### PROBLEM TO WORK ON:
For every line in the material, print that line exactly.

### INFORMATION PROVIDED:

0.5024, 0.6615], ["N", 0.3355, 0.6461, 0.8569], ["O", 0.3941, 0.1084, 0.8734], ["N", 0.2501, 0.0568, 0.6968], ["N", 0.0292, 0.7761, 0.701], ["Si", 0.9122, 0.8064, 0.9402], ["Al", 0.5061, 0.7757, 0.8766], ["Si", 0.333, 0.2164, 0.8855], ["N", 0.9364, 0.9049, 0.7435], ["Al", 0.147, 0.6845, 0.7742], ["Si", 0.1821, 0.4, 0.7757], ["N", 0.1177, 0.3265, 0.6505], ["Al", 0.6423, 0.9758, 0.7428], ["Si", 0.7589, 0.3699, 0.7058], ["O", 0.6184, 0.1698, 0.9099], ["Si", 0.3499, 0.4802, 0.7122], ["Si", 0.1502, 0.1286, 0.9422], ["Si", 0.1972, 0.1936, 0.8265], ["N", 0.5589, 0.5154, 0.6499], ["Si", 0.7697, 0.9388, 0.6831], ["Al", 0.6291, 0.1482, 0.663], ["N", 0.1791, 0.8446, 0.6474], ["O", 0.5309, 0.961, 0.8704], ["N", 0.4885, 0.6103, 0.8143], ["N", 0.0061, 0.9763, 0.9589], ["N", 0.319, 0.6644, 0.6474], ["Al", 0.4941, 0.3561, 0.9449], ["N", 0.016, 0.7662, 0.9186], ["Si", 0.0889, 0.8716, 0.8884]]}, "definitions": "The barrier for holes is the channel's valence edge less the insulator's, and that for electrons is the insulator's conduction edge less the channel's. By our own rule, the glass's valence edge passes over one filled level for every 20 anions, which in oxides usually puts it 0.2 to 0.7 eV under the highest, and with nitrogen can put it further. Its conduction edge passes over up to as many empty levels that are spread over fewer than ten atoms.", "run_times": ["r²SCAN and HSE06 on the channel's crystal (8 atoms): 8 s on 16 vCPUs (Intel Xeon).", "melt, quench and vibrations of the glass with PET-MAD, 6 runs (133 atoms): 3,503 to 4,142 s each on 4 vCPUs (AMD EPYC).", "r²SCAN relaxation of the glass in the DFT code, 5 runs (133 atoms): 135 to 203 s each on 16 vCPUs (Intel Xeon).", "levels of the glass in the DFT code, once with HSE06 and twice with dielectric-dependent PBE0, 5 runs (133 atoms): 244 to 558 s each on 16 vCPUs (Intel Xeon).", "r²SCAN relaxation of the glass in the DFT code, with no result: 449 s on 16 vCPUs (Intel Xeon).", "melt and quench of the insulator on the channel with PET-MAD, 10 runs (305 atoms): 1,590 to 4,075 s each on 16 vCPUs (AMD EPYC).", "r²SCAN relaxation of the stack in the DFT code, 10 runs (401 atoms): 188 to 336 s each on 16 vCPUs (Intel Xeon)."]}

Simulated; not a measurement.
{"material": "amorphous B₀.₉Ba₀.₁O₁.₂₄N₀.₁₄ on Ga₂AsSb", "family": "amorphous insulators on silicon, germanium and other cubic channels", "design": {"channel": "Ga2AsSb", "host": "B", "guest": "Ba", "share": 0.1, "nitrogen": 0.1}, "what": "one periodic stack of amorphous B₀.₉Ba₀.₁O₁.₂₄N₀.₁₄ and Ga₂AsSb(001), with two interfaces", "formula": "Ba8Ga48As20B68N12O104Sb20", "method": "A stack is periodic, with two abrupt interfaces on Ga₂AsSb(001), and has no native oxide, interlayer, hydrogen or fixed charge. Both of the channel's faces end in Ga. The insulator has just enough extra anions to take the electrons of the faces' cut bonds. The channel is an unstrained, ordered cell of eight atoms, and not a random alloy. The insulator was melted and quenched between the faces by the learned potential PET-MAD, with every mass set to 25 u, under restraints that keep the channel whole, its back bonds free of anions, the anions apart and the film unpolarised. Then r²SCAN relaxed it for up to about eight steps at one k-point, with the channel's inner planes held, and lined up the two sides by the potentials at their atoms. The insulator's edges are medians over 6 cells of the glass alone, which PET-MAD quenched and r²SCAN relaxed. They are from PBE0 with 1/ε∞ of exact exchange, in one snapshot of PET-MAD's zero-point and 300 K vibrations. The channel's edges are HSE06's at r²SCAN's lattice, with the valence edge raised as spin–orbit coupling raises r²SCAN's. The code is our DFT code, but for the channel's lattice and spin–orbit shift and the glass's ε∞, which are VASP's.", "check_against_measurements": {"summary": "This method failed its check, against internal photoemission from one group on 12 channels and photoemission from seven groups on silicon.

### YOUR SOLUTION:
0.5024, 0.6615], ["N", 0.3355, 0.6461, 0.8569], ["O", 0.3941, 0.1084, 0.8734], ["N", 0.2501, 0.0568, 0.6968], ["N", 0.0292, 0.7761, 0.701], ["Si", 0.9122, 0.8064, 0.9402], ["Al", 0.5061, 0.7757, 0.8766], ["Si", 0.333, 0.2164, 0.8855], ["N", 0.9364, 0.9049, 0.7435], ["Al", 0.147, 0.6845, 0.7742], ["Si", 0.1821, 0.4, 0.7757], ["N", 0.1177, 0.3265, 0.6505], ["Al", 0.6423, 0.9758, 0.7428], ["Si", 0.7589, 0.3699, 0.7058], ["O", 0.6184, 0.1698, 0.9099], ["Si", 0.3499, 0.4802, 0.7122], ["Si", 0.1502, 0.1286, 0.9422], ["Si", 0.1972, 0.1936, 0.8265], ["N", 0.5589, 0.5154, 0.6499], ["Si", 0.7697, 0.9388, 0.6831], ["Al", 0.6291, 0.1482, 0.663], ["N", 0.1791, 0.8446, 0.6474], ["O", 0.5309, 0.961, 0.8704], ["N", 0.4885, 0.6103, 0.8143], ["N", 0.0061, 0.9763, 0.9589], ["N", 0.319, 0.6644, 0.6474], ["Al", 0.4941, 0.3561, 0.9449], ["N", 0.016, 0.7662, 0.9186], ["Si", 0.0889, 0.8716, 0.8884]]}, "definitions": "The barrier for holes is the channel's valence edge less the insulator's, and that for electrons is the insulator's conduction edge less the channel's. By our own rule, the glass's valence edge passes over one filled level for every 20 anions, which in oxides usually puts it 0.2 to 0.7 eV under the highest, and with nitrogen can put it further. Its conduction edge passes over up to as many empty levels that are spread over fewer than ten atoms.", "run_times": ["r²SCAN and HSE06 on the channel's crystal (8 atoms): 8 s on 16 vCPUs (Intel Xeon).", "melt, quench and vibrations of the glass with PET-MAD, 6 runs (133 atoms): 3,503 to 4,142 s each on 4 vCPUs (AMD EPYC).", "r²SCAN relaxation of the glass in the DFT code, 5 runs (133 atoms): 135 to 203 s each on 16 vCPUs (Intel Xeon).", "levels of the glass in the DFT code, once with HSE06 and twice with dielectric-dependent PBE0, 5 runs (133 atoms): 244 to 558 s each on 16 vCPUs (Intel Xeon).", "r²SCAN relaxation of the glass in the DFT code, with no result: 449 s on 16 vCPUs (Intel Xeon).", "melt and quench of the insulator on the channel with PET-MAD, 10 runs (305 atoms): 1,590 to 4,075 s each on 16 vCPUs (AMD EPYC).", "r²SCAN relaxation of the stack in the DFT code, 10 runs (401 atoms): 188 to 336 s each on 16 vCPUs (Intel Xeon)."]}

Simulated; not a measurement.
{"material": "amorphous B₀.₉Ba₀.₁O₁.₂₄N₀.₁₄ on Ga₂AsSb", "family": "amorphous insulators on silicon, germanium and other cubic channels", "design": {"channel": "Ga2AsSb", "host": "B", "guest": "Ba", "share": 0.1, "nitrogen": 0.1}, "what": "one periodic stack of amorphous B₀.₉Ba₀.₁O₁.₂₄N₀.₁₄ and Ga₂AsSb(001), with two interfaces", "formula": "Ba8Ga48As20B68N12O104Sb20", "method": "A stack is periodic, with two abrupt interfaces on Ga₂AsSb(001), and has no native oxide, interlayer, hydrogen or fixed charge. Both of the channel's faces end in Ga. The insulator has just enough extra anions to take the electrons of the faces' cut bonds. The channel is an unstrained, ordered cell of eight atoms, and not a random alloy. The insulator was melted and quenched between the faces by the learned potential PET-MAD, with every mass set to 25 u, under restraints that keep the channel whole, its back bonds free of anions, the anions apart and the film unpolarised. Then r²SCAN relaxed it for up to about eight steps at one k-point, with the channel's inner planes held, and lined up the two sides by the potentials at their atoms. The insulator's edges are medians over 6 cells of the glass alone, which PET-MAD quenched and r²SCAN relaxed. They are from PBE0 with 1/ε∞ of exact exchange, in one snapshot of PET-MAD's zero-point and 300 K vibrations. The channel's edges are HSE06's at r²SCAN's lattice, with the valence edge raised as spin–orbit coupling raises r²SCAN's. The code is our DFT code, but for the channel's lattice and spin–orbit shift and the glass's ε∞, which are VASP's.", "check_against_measurements": {"summary": "This method failed its check, against internal photoemission from one group on 12 channels and photoemission from seven groups on silicon.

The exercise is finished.